PROBLEM:
Using the comments on egg prices, decide whether each statement below agrees with them. Reply yes or no for each one and quote the exact words that settle it.
1. Stop & Shop has eggs on sale for under $7 per dozen.
2. Aldi's former price of 59 cents a dozen came with a limit of two dozen.
3. A rise in retail egg prices proves that the egg suppliers are exploitative.

EXTRACT TO READ:
---+---
All throughout this saga of people screeching about eggs, I've never paid more than $4 a dozen for organic eggs. How are Trader Joe's and Market Basket continuing to offer such prices to customers (non-organic eggs continue to be around $3 per dozen), if the egg suppliers are the ones collecting excess profits? Surely the suppliers are not charging less to Market Basket, a small regional grocery chain, than they're charging to Stop & Shop right across the street, an internationally owned food conglomerate? Why is Stop & Shop not selling any eggs for less than $7 per dozen, then?
Aldi used to charge 59 cents a dozen, limit two dozen. Not any more.
Retail prices of eggs going up is not proof that the egg suppliers are being exploitative. The end retailers need to be investigated for their margin on eggs for it to be determined who in the supply chain, if anyone, is exploiting a narrative to make excess profits.
---+---
SOURCE DATA:

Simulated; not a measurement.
{"formula": "Sc3NiC4", "space_group": "Immm", "property": "surface energy and work function", "of": {"face": "(1 0 0)", "termination": "Sc3NiC4, with Sc3NiC4 at 1.72 Å beneath it as cut"}, "method": {"name": "r²SCAN on a slab", "program": "dft", "known_error": "In our r²SCAN tests, work functions were 0.2 eV too low on average and up to 0.7 (37 faces of 16 crystals), and five elements' mean surface energies within 21% of measurement; compounds' are untested."}, "notes": ["The slab has no spin, so any moment that Ni would take up at the face is left out.", "The surface stress is rough: in our test on one face of a metal, it went from 0.8 to 1.9 N/m with the mesh and the thickness.", "The slab is bare and stoichiometric. A learned potential (PET-OMat) chose its cut and starting positions, from which r²SCAN relaxed it. A reconstruction may have been missed, and no other thickness was tried."], "caution": "Some of these results are doubtful; see the notes after them.", "structure": {"cell": {"a": 3.446, "b": 4.353, "c": 11.843}, "sites": [["Sc", "2a", 0, 0, 0], ["Sc", "4j", 0.5, 0, 0.3126], ["Ni", "2c", 0.5, 0.5, 0], ["C", "8l", 0, 0.3329, 0.3759]], "relaxed_in": "r²SCAN", "starting_structure": "a calculated one from the Materials Project", "slab": {"atoms": 48, "thickness_A": 10.3, "surface_cell": {"a": 4.35, "b": 11.84, "gamma": 90.0}}}, "values": {"surface_energy_J_per_m2": 2.28, "work_function_eV": 3.88, "tensile_surface_stress_averaged_over_directions_N_per_m": 0.0, "outer_atoms_move_out_from_slab_middle_A": {"Ni": -0.17, "Sc": -0.03, "C": -0.2}}, "ground_state": {"method": "r²SCAN", "program": "dft", "energy_above_hull_meV_per_atom": 0, "magnetic_order": "none"}, "notes_on_the_results": {"notes": ["Those differ slightly, which adds to the error of any difference between the runs, and can by itself fail a check.", "The cut breaks 31.0 Sc–C (2.37 to 2.38 Å), 19.4 Sc–Sc (3.15 to 3.45 Å) and 15.5 Sc–Ni (2.78 to 2.81 Å) bonds per nm², for the two new faces together."]}, "run_times": {"this_property": ["The learned potential PET-OMat, first guess at the structure, which DFT may not use (8 atoms): 16 s on 4 vCPUs (Intel Xeon).", "The learned potential PET-OMat, screening and relaxations of candidate slabs, 3 runs (at most 112 atoms): from 39 s (1 face) to 3.8 min (14 faces) on 16 vCPUs, summing to 5.3 min.", "r²SCAN relaxation in a fixed cell, 3 runs (cell with vacuum): from 23 s (24 atoms, 99 k-points, 4 steps) to 34 s (40 atoms, 42 k-points, 6 steps) on 16 vCPUs, summing to 82 s.", "r²SCAN single point (40 atoms, 90 k-points, cell with vacuum): 5 s on one H100 GPU.", "r²SCAN single point, 2 runs (8 atoms): 74 s (2,430 k-points) and 90 s (2,288 k-points) on 4 vCPUs (Intel Xeon 6975P-C).", "r²SCAN single point, 2 runs: 22 s (48 atoms, 65 k-points, cell with vacuum) and 23 s (8 atoms, 2,470 k-points) on 16 vCPUs (AMD EPYC).", "r²SCAN single point (24 atoms, 208 k-points, cell with vacuum): 20 s on 16 vCPUs (AMD EPYC).", "Together these used 2.3 vCPU-hours and 5 s of an H100.", "These runs were for 3 cuts of its faces together."]}}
---+---
ANSWER TO THIS TASK:
1. No: "Stop & Shop not selling any eggs for less than $7 per dozen"
2. Yes: "Aldi used to charge 59 cents a dozen, limit two dozen."
3. No: "Retail prices of eggs going up is not proof that the egg suppliers are being exploitative."